> ACTIVITY LIST
1. Answer these questions from the text on the letter "I" and Peirce:
(a) What year is given for the painting Temple of Apollo?
(b) Which letter do the two images depicting columns construct?
(c) Which school of philosophy did Peirce found?
2. List all the mathematical and scientific developments that the text on the letter "I" and Peirce names after the word "including", down to its last item.

> GIVEN PASSAGE
================
Lichtenstein, Roy. Painting, Temple of Apollo. 1964.
Quoted Text: Pinsky, Robert. The Sound of Poetry. 1998.
Original Poem, “I Imagine”. 2002.

Two images depicting columns construct the letter “I” a metaphor for the concept of a speaking self. This design repeats the page form for the letters "A" and "U". The text from Pinsky is characteristic of the philosophy of the 1960’s – 1980’s artistic movements which privileged the body and embodied consciousness in art and discourse. Pinsky’s statement locates poetry within the body in the interior space of the speech apparatus. The identification of poetry within the body is an affirmation of the individual self or the lyric I. The accompanying poem “I imagine” portrays the aspiration of breath as the effort to create by translation of idea into physical form.

Mary Keeler’s “Iconic Indeterminacy and Human Creativity”, in The Iconic Page is a study of the unpublished manuscripts of Charles Sanders Peirce (1839 - 1914). Peirce, the founder of the only American school of philosophy –Pragmatism, is the innovator of numerous mathematical and scientific developments including: a schema for the first electrical circuit, computer logic, semiotic rational logic, and the length of the meter in terms of a wavelength of light and other measurement standards.
================
> RECORDS SHOWN

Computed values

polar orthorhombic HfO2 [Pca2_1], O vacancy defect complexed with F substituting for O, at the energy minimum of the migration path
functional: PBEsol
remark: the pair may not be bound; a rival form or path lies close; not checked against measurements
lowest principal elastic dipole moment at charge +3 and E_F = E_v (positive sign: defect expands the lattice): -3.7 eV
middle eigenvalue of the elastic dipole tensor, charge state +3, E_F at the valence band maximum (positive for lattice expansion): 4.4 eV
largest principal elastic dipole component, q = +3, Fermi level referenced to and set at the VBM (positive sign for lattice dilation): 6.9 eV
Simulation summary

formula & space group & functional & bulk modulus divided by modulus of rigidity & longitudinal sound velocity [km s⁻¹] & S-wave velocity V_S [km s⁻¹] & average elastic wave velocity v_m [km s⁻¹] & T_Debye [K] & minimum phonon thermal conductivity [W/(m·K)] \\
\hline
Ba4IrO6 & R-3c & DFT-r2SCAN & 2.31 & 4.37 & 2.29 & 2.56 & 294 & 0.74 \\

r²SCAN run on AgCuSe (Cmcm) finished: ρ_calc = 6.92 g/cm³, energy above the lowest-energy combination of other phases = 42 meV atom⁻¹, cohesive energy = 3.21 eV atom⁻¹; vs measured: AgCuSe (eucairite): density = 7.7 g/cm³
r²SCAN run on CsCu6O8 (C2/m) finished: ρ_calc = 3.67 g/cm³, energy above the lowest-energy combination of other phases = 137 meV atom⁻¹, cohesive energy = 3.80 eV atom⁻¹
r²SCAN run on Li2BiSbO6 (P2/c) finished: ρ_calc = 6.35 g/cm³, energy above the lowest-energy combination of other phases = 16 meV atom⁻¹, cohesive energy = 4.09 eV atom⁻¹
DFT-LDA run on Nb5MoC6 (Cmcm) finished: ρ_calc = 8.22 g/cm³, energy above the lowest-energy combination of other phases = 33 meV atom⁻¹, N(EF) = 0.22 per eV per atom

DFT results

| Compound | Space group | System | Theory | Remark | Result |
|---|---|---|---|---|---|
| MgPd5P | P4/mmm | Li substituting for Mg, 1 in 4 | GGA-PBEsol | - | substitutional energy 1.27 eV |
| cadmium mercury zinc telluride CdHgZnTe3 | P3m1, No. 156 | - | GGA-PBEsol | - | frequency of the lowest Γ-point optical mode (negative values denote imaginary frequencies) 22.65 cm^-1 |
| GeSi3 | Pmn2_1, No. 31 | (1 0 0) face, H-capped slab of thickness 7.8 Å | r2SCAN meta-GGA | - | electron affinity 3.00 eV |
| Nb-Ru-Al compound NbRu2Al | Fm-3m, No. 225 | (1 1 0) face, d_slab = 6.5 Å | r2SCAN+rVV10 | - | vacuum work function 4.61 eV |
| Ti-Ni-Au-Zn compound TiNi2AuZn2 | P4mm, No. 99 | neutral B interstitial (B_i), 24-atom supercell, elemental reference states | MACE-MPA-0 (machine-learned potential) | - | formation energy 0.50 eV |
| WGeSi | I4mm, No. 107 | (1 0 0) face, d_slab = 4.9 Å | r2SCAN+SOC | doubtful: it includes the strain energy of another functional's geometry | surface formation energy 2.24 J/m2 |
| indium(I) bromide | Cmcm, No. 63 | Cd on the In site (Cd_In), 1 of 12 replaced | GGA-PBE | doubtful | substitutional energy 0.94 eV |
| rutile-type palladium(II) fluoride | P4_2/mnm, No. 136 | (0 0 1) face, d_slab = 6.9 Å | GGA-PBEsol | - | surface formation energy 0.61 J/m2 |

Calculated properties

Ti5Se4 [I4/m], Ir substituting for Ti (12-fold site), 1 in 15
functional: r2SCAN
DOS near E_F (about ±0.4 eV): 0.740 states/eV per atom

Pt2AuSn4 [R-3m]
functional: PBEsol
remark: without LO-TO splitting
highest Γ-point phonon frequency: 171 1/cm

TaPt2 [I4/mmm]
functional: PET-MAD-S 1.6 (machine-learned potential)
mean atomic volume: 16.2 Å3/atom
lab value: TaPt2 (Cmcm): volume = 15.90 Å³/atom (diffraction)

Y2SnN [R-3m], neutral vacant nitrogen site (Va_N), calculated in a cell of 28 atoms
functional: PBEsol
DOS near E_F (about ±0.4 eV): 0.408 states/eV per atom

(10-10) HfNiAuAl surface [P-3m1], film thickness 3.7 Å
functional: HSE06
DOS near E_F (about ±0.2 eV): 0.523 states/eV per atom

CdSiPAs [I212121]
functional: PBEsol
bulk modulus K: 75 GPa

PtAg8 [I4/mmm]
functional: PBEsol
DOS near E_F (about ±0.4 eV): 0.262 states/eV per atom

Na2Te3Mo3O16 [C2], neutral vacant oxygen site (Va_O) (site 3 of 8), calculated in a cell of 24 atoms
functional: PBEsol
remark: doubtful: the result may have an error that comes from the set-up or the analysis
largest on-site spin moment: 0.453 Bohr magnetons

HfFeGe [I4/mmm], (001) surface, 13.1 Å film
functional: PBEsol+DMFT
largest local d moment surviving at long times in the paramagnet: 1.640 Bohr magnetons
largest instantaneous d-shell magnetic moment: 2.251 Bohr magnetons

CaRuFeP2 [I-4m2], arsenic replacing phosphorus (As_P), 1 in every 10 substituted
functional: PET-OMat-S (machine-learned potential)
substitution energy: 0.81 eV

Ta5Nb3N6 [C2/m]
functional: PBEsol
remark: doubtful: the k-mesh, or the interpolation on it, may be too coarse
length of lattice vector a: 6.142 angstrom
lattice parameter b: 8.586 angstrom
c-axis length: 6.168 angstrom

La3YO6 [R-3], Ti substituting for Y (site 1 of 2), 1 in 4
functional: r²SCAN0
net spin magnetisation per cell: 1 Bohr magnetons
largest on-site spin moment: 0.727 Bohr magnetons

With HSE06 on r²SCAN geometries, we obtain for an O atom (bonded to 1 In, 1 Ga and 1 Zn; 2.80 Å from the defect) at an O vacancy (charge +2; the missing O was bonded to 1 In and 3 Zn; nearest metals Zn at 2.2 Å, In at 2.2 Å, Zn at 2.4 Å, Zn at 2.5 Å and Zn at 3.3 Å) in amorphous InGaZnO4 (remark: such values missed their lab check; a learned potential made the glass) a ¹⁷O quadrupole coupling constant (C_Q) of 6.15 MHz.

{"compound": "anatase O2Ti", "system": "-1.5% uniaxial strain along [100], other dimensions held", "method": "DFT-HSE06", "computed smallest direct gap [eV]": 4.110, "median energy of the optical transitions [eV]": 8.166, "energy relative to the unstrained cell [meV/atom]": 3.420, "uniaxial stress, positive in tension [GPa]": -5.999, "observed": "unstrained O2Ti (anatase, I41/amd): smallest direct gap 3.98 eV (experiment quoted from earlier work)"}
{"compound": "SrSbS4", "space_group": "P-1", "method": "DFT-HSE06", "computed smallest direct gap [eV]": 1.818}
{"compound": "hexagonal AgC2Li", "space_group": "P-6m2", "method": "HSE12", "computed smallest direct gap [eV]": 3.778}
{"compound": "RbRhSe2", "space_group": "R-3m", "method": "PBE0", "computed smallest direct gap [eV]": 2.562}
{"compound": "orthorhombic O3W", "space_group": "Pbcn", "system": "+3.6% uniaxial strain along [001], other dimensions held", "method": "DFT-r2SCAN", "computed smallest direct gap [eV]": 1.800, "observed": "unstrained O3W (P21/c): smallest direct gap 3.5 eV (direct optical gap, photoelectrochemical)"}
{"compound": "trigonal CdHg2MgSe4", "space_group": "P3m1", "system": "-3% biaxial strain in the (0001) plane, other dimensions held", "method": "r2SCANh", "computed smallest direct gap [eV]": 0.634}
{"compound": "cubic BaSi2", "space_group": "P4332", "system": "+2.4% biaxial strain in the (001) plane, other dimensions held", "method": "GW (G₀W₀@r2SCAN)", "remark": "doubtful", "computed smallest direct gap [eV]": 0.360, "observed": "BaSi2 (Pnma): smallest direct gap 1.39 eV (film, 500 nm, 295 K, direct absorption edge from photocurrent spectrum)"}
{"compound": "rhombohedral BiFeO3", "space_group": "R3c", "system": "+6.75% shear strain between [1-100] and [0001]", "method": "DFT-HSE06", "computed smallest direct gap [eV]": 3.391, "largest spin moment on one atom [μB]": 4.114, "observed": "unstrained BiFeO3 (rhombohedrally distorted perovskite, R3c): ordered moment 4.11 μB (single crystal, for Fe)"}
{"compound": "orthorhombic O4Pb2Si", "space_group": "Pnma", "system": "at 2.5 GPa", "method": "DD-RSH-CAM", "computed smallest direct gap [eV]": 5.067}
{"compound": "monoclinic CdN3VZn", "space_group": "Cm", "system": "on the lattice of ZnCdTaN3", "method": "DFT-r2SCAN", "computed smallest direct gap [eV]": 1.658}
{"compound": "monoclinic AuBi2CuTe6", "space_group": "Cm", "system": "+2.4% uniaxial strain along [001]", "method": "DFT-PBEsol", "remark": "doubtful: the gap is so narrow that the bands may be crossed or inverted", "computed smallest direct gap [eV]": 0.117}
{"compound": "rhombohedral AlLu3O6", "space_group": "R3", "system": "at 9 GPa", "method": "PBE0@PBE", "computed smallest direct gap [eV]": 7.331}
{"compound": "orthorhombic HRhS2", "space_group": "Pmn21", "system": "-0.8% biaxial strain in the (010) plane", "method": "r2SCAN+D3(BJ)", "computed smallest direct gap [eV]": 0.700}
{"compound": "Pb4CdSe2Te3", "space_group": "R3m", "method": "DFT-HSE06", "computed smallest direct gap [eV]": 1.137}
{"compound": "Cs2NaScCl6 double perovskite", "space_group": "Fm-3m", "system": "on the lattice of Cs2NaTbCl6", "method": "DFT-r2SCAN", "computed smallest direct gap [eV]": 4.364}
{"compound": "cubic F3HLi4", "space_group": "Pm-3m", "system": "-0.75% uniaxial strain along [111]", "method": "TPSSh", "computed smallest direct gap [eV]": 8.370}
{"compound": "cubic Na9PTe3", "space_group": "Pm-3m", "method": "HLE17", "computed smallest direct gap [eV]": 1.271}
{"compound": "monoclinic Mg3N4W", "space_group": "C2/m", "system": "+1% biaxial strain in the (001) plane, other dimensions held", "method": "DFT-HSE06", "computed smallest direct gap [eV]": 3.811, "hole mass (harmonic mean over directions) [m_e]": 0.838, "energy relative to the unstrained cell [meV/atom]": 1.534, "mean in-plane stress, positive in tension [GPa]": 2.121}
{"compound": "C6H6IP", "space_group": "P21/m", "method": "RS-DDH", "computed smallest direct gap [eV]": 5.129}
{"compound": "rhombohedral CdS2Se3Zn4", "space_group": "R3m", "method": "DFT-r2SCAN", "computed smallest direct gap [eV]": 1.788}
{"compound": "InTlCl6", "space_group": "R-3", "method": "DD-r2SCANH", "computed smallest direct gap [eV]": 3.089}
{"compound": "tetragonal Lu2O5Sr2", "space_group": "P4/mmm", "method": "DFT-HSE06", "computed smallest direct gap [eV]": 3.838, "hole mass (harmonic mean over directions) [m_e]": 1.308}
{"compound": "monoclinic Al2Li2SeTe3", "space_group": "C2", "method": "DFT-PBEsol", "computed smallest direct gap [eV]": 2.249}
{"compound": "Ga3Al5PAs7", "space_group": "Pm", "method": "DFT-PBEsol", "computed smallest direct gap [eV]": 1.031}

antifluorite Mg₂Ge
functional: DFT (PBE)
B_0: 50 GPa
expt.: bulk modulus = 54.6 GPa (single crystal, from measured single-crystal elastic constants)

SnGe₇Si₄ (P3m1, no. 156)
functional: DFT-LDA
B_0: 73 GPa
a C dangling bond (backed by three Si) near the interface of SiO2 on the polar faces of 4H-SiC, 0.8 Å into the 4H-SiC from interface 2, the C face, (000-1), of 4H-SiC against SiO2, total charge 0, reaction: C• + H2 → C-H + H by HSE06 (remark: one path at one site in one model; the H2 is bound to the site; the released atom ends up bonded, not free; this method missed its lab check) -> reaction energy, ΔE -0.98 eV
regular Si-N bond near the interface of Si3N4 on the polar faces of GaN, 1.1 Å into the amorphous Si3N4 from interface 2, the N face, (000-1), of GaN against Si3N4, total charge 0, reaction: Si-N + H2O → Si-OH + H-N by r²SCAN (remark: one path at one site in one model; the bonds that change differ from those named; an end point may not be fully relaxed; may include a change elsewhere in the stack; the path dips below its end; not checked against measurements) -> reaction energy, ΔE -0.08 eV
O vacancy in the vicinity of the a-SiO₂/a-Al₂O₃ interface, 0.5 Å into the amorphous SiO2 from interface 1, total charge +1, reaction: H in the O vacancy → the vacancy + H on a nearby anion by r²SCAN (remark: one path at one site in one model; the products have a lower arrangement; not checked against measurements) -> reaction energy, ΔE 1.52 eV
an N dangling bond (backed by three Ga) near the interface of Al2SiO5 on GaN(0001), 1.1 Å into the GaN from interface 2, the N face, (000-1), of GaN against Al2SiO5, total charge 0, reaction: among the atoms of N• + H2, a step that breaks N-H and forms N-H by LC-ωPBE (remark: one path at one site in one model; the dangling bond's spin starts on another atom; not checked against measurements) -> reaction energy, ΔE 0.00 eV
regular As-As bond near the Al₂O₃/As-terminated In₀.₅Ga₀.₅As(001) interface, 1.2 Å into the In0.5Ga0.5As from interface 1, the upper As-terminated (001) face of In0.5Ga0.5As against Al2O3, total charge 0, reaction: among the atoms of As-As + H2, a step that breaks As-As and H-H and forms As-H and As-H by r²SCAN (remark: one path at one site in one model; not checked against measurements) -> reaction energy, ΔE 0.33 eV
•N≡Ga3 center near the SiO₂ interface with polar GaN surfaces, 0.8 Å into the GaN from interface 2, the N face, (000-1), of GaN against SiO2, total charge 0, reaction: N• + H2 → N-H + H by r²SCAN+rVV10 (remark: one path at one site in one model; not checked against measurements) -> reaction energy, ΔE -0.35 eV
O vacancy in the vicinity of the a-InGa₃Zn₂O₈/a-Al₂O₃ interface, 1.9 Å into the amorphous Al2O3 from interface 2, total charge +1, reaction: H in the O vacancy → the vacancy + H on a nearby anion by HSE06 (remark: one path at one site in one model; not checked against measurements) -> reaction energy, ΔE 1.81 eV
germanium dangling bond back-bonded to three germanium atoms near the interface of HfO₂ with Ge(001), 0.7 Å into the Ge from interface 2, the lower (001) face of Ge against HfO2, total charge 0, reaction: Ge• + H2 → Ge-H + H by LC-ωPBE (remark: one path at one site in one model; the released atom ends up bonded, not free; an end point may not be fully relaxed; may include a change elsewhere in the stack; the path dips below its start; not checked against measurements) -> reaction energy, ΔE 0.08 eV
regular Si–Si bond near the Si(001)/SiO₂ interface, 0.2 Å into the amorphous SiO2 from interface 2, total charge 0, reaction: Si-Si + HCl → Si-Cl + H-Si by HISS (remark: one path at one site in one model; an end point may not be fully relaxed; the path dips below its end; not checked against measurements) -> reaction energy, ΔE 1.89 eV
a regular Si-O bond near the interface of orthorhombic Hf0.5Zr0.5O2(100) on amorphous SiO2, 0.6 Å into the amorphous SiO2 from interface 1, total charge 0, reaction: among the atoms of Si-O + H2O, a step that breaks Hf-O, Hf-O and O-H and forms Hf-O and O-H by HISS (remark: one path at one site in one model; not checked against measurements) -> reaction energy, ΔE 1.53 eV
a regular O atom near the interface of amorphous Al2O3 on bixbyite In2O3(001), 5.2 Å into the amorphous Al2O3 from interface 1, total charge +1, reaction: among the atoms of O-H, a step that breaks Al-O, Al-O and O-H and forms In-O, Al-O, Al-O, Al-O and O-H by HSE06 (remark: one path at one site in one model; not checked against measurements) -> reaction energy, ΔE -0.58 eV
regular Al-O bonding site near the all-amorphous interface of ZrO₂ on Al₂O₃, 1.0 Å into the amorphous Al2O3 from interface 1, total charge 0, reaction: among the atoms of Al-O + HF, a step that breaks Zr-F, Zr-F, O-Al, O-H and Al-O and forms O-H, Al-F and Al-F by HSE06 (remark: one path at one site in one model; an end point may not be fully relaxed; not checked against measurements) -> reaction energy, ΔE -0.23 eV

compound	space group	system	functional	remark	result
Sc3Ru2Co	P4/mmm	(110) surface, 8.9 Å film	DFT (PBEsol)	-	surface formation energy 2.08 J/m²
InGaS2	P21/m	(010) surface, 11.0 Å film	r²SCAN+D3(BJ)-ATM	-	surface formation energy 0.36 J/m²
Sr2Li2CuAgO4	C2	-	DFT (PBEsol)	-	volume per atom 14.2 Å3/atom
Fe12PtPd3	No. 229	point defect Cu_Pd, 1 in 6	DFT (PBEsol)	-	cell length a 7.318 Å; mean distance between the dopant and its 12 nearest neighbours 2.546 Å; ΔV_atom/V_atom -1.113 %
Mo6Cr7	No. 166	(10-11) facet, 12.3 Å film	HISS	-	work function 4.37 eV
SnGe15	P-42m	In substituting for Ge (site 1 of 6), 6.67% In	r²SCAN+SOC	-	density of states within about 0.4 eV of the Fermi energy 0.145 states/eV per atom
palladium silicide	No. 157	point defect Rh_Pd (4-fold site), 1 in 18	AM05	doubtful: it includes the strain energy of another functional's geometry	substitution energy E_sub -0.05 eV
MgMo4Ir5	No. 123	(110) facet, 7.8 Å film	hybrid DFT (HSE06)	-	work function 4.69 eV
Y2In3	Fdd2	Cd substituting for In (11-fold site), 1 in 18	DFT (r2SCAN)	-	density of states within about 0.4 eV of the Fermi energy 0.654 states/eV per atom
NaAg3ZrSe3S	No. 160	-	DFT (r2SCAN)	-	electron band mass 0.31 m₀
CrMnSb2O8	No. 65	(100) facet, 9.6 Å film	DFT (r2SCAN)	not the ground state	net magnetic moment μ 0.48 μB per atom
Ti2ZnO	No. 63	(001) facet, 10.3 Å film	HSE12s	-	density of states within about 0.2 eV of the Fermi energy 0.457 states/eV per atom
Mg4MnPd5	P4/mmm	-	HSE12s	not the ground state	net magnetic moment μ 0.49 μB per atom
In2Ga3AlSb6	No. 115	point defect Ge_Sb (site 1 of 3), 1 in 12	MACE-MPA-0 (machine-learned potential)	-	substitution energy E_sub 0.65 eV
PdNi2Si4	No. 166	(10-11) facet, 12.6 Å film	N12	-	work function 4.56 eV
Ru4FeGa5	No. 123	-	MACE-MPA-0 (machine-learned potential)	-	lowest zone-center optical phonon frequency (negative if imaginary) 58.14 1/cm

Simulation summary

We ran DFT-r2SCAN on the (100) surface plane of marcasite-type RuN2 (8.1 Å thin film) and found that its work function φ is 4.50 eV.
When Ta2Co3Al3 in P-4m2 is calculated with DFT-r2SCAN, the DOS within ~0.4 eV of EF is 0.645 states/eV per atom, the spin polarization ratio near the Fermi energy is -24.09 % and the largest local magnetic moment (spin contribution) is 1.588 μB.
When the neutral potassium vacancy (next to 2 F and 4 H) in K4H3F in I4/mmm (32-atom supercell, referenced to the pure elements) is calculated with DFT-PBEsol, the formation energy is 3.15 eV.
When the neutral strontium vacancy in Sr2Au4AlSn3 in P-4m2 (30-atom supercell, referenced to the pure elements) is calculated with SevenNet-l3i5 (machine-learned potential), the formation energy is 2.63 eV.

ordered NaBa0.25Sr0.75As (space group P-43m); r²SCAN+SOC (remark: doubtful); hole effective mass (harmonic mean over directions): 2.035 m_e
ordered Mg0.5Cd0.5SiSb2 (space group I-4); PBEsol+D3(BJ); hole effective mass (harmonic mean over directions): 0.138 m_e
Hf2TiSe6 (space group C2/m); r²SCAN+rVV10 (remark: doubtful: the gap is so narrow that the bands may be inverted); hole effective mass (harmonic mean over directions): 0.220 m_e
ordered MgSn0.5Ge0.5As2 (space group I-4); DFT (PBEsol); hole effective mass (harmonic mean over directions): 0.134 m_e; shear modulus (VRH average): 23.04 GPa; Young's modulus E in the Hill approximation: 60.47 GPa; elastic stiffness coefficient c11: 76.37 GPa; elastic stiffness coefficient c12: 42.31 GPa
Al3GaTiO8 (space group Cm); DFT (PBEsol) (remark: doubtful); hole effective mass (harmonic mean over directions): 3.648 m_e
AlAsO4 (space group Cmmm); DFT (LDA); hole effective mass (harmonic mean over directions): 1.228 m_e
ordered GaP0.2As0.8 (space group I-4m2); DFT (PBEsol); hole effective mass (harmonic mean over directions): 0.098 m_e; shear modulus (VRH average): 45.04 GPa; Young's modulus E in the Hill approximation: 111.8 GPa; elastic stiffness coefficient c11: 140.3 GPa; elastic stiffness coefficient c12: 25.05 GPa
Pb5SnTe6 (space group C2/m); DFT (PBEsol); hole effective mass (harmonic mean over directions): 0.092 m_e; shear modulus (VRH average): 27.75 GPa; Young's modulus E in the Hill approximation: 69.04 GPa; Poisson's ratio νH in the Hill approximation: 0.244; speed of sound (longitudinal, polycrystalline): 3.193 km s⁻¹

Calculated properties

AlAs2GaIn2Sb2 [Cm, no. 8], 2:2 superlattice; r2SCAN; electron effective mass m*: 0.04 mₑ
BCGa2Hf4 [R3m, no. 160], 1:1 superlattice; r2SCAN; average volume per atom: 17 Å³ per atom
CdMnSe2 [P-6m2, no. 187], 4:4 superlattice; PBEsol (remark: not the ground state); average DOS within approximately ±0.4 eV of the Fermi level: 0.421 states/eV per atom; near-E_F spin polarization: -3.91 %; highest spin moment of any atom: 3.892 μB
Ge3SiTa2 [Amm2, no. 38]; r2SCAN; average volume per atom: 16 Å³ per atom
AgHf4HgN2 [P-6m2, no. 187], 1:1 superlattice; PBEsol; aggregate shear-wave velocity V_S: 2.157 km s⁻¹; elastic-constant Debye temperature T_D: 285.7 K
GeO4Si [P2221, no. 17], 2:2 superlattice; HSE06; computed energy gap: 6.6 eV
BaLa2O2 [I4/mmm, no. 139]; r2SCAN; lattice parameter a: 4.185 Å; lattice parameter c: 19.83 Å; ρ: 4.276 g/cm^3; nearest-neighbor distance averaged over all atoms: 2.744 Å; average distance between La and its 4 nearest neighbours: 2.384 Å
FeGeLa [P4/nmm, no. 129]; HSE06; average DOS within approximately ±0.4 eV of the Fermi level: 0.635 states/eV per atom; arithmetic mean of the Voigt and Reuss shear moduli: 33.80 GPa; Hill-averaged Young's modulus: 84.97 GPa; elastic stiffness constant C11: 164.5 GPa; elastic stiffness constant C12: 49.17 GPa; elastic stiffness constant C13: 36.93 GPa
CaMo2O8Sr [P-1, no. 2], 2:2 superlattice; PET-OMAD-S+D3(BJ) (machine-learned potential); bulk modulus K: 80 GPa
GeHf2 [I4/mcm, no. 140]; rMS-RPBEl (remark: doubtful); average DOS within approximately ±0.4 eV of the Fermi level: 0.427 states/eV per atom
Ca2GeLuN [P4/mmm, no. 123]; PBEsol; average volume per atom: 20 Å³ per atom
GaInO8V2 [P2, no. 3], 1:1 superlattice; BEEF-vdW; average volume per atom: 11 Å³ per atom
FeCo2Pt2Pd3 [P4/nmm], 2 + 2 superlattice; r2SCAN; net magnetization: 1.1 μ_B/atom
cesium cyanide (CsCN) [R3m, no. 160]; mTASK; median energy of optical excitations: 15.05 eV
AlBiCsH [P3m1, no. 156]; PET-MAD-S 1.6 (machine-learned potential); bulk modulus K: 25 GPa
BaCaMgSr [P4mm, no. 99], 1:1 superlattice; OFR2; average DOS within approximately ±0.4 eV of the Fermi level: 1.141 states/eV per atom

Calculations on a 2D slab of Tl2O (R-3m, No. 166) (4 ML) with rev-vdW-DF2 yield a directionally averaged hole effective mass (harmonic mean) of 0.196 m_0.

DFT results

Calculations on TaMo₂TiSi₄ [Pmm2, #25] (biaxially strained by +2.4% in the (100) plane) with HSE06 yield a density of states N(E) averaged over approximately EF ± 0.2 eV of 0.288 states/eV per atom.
================
> RESULTS OF THE EXERCISE
1.
(a) 1964
(b) The letter "I"
(c) Pragmatism

2.
- a schema for the first electrical circuit
- computer logic
- semiotic rational logic
- the length of the meter in terms of a wavelength of light
- other measurement standards